The edges of the bail are next, while I want to keep the elm leaves toothy edge there is no compromising on the bails strength in particular the areas that the chain or cord will be in contact with, rough edges will chew them up! The other factor that needs to be taken into consideration is making sure the bail is plum so that when you’re wearing it won’t tilt sideways.  That’s an awful look!  Since I pretty much did lose the toothed edge of the elm leaf the 18 gauge syringe along with the #1 fine tip paint brush came to my rescue again. For a better vantage point to add the syringe I laid the bead sideways on my work surface.I didn’t pre extrude and did more of a cake decorating technique placing the tip on my piece and going back and forth created my own version of the tooth.  Once I had the syringe work done it was time for the paint brush to refine it and achieve the look I desired.  Here is a closer look at the steps I took.  

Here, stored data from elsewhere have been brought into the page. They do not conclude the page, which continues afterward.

{"formula": "L10 PtV", "xc": "PBEsol", "volume [Å³/atom]": 13.8, "measured": "volume 14.08 Å³/atom (diffraction)"}
{"formula": "Ga2In2SbN5", "sg": "#160", "xc": "PET-OMat-S (machine-learned potential)", "volume [Å³/atom]": 14.8}
{"formula": "CuNb7", "sg": "#123", "xc": "MACE-MPA-0 (machine-learned potential)", "remark": "without LO-TO splitting", "top optical phonon [cm-1]": 209}
{"formula": "Al2GaN3", "sg": "#139", "case": "under biaxial strain of -2.4% in the (001) plane", "xc": "PBEsol", "remark": "without LO-TO splitting", "top optical phonon [cm-1]": 695}
{"formula": "PdLiKCl6", "sg": "#149", "case": "under biaxial strain of -1.6% in the (11-20) plane", "xc": "HSE06", "computed smallest direct gap [eV]": 2.742}
{"formula": "blue gold (In2Au)", "case": "under biaxial strain of +0.5% in the (110) plane", "xc": "r2SCAN-L", "volume [Å³/atom]": 24.8, "measured": "unstrained In2Au (Fm-3m): volume 22.91 Å³/atom (diffraction)"}
{"formula": "Ga5InSb6", "sg": "#146", "case": "under biaxial strain of -2% in the (0001) plane", "xc": "HSE06", "volume [Å³/atom]": 28.9}
{"formula": "MgCu2SiSe2Te2", "sg": "#5", "xc": "PET-MAD-S 1.6 (machine-learned potential)", "bulk modulus [GPa]": 57}
{"formula": "MgRbSbI6", "sg": "#149", "xc": "PET-OMat-S (machine-learned potential)", "volume [Å³/atom]": 47.9}
{"formula": "alpha′-InAg3", "case": "shear strain of +1.12% between the [001] and [110] directions", "xc": "PBEsol", "remark": "without LO-TO splitting", "top optical phonon [cm-1]": 158}
{"formula": "K2CaCdSb2", "sg": "P-4m2", "xc": "PET-OMat-S (machine-learned potential)", "elastic constant C44 [GPa]": 9.18, "Poisson's ratio (Hill average)": 0.256, "longitudinal speed of sound in a polycrystal [km/s]": 3.124, "transverse speed of sound in a polycrystal [km/s]": 1.788, "elastic Debye temperature [K]": 180.0}
{"formula": "SrCa2Cu", "sg": "P4mm", "xc": "PBEsol", "remark": "without LO-TO splitting", "top optical phonon [cm-1]": 169}
{"formula": "NiRh5", "sg": "#123", "case": "-2% [001] uniaxial strain", "xc": "MACE-MPA-0 (machine-learned potential)", "energy relative to the unstrained cell [meV/atom]": 4.066, "uniaxial stress, positive in tension [GPa]": -4.599}
{"formula": "CaMg2PAs", "sg": "P3m1", "xc": "LDA", "static permittivity": 15.2}
{"formula": "Rb2PoBr6", "sg": "#87", "xc": "SG4", "volume [Å³/atom]": 36.9}
{"formula": "GaIr2Mg", "sg": "#123", "xc": "SCAN+rVV10", "density of states within about 0.2 eV of the Fermi level [states/eV per atom]": 0.270, "mean Fermi velocity [10⁵ m/s]": 9.046}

crystal	symmetry	system	method	remark	result
a-InGaZnO4 model prepared by cooling at 3 K/ps	-	O atom (bonded to 2 In, 1 Ga and 1 Zn; 3.63 Å from the defect) at interstitial H (charge -1; as a hydroxyl; nearest metals Ga at 2.4 Å, Zn at 2.6 Å, Ga at 2.6 Å, In at 2.7 Å and In at 2.9 Å)	DFT-r2SCAN	not checked against measurements; a learned potential made the glass; metals trap two of the electrons, and in HSE06 such forms are almost never as stable as charge +1; includes a lasting rearrangement of the glass; without the cell's charged background, about 0.2 eV higher per unit of positive charge; with the core hole its sign may differ	initial-state O 1s binding-energy shift (relative to its element's mean in the defect-free film) 0.18 eV; initial-state O 1s binding-energy shift (relative to the same atom without the defect) 0.14 eV
acid–base equilibrium [Mn(NH3)2(H2O)4]²⁺ ⇌ H⁺ + [Mn(NH3)2(OH)(H2O)3]⁺ in aqueous medium	-	-	PBE0-D3(BJ)/SMD//B3LYP-D4 with 12 explicit outer waters	the same calculation in ωB97M-V/SMD missed its lab check; the method's mean absolute error on like measurements is 2.2 log units	pKa at 25 °C 6.3
bare Cu(111) versus methylated amorphous SiO2 (a model of SiOCH), with 2.8 Si-CH3 and 1.4 OH per nm²	-	initial uptake of TaCl5 with no inhibitor, precursor at 10 Pa	transition-state theory on optB88-vdW//r2SCAN+rVV10 (no better than guessing on published processes)	r2SCAN+rVV10 missed its lab check on sticking probabilities; first steps on ideal surfaces, not a film's selectivity; one patch of a glass that a learned potential made; the limits are for a further step that takes 1 s or no time; the slab may have a lower form; this approach missed its lab check on selectivity	lower limit of log10 of the uptake rate on Cu(111) over that on SiOCH (250 °C) -4.2; lower limit of log10 of the uptake rate on Cu(111) over that on SiOCH (400 °C) -6.0; lower limit of log10 of the uptake rate on Cu(111) over that on SiOCH (550 °C) -7.1; upper limit of log10 of the uptake rate on Cu(111) over that on SiOCH (250 °C) 0.6; upper limit of log10 of the uptake rate on Cu(111) over that on SiOCH (400 °C) 1.3; upper limit of log10 of the uptake rate on Cu(111) over that on SiOCH (550 °C) 1.6
amorphous In-Ga-Zn oxide (In:Ga:Zn = 1:2:1)	-	O atom (bonded to 2 Ga and 1 Zn at 1.82 to 2.01 Å), defect-free, quenched sample 1	LAK on r2SCAN geometries	such values missed their lab check; a learned potential made the glass	quadrupole coupling C_Q of ¹⁷O 4.62 MHz
diamond-cubic Ge	Fd-3m	interstitial Na, charge +1, no free-carrier scattering, 1e20 defects/cm³	r2SCAN + T-matrix and Boltzmann transport	this method missed its lab check on dopants that give free carriers	reduction of the lattice thermal conductivity at 300 K 22 %; added thermal resistivity at 300 K 4.7 m K/kW
ZnH(CF3)(g) dissociating to ZnH(g) and CF3(g)	-	-	r2SCAN-D4//ωB97X-D3(BJ)	not checked against measurements	bond dissociation energy at 0 K 2.91 eV
amorphous SiOCN with 11% H (modelled as Si40O40N18C10H14)	-	reaction Si-C + H2O → Si-OH + H-C of one molecule with one Si-C bond, at one 1.98 Å bond picked for a low transition state and for a low product, with the attacked Si bonded to 2 O, 1 N and 1 C, and the leaving C to 2 H and 2 Si at angles of 97°, 109° and 140° to the bond	rev-vdW-DF2 on r2SCAN+rVV10 geometries	the same calculation in r2SCAN+rVV10 missed its lab check on reaction energies; the glass is a bond-switching model	reaction energy (from the free gas and the empty glass, negative if favourable) -2.49 eV
hydroxylated α-Al2O3(0001), with 15.3 bridging OH per nm²	-	band of the antisymmetric Si-Cl stretch of Cl bonded to Si (mixed with the skeletal bend at Si bonded to three Cl and O; 2 modes per cell) at the reacting site after the step O-H* + SiCl4 → O-SiCl3* + HCl, 1.4 nm² cell	r2SCAN+rVV10	such values missed their lab check in r2SCAN+rVV10; the product may have lower forms; less sure, as it couples to atoms that were held	harmonic wavenumber (intensity-weighted mean) 531 cm-1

There is still some work to insure the bails strength. This time lump clay is the best option.  Roll a coil about 4-5” long and about 4-5mm in diameter, cut that into four sections, spritz with water, and tent with saran wrap.   I used these for the inside of the bail where it made contact with the pendant.

At the top where it would be in contact with the necklace it will hang from.  This is important because you will need to make sure that your pendant hangs properly.  Using the #4 paint brushes as a spatula place the coils first where the bail meets the pendant.  Use lots of water and pressure to make sure that when you press the coil down it will fill in any open spaces {this is an area many people see separation when not done properly}.  I’m aggressive here because although I can fix after firing, I’d rather not.  Blend it well in all directions even using your brush in a sweeping motion from right to left.  When both sides are completed move to the top of the bail doing the same process.  Make sure that they are blended well to their bases.  When you’re finished it needs to look nice and neat. To verify how it will hang after the added clay has dried and refined use a mandrel or bamboo skewer and hang it inside a bowl or glass.  This will help you make adjustments if needed by sanding or using an x-acto knife to carve the inside top of the bail.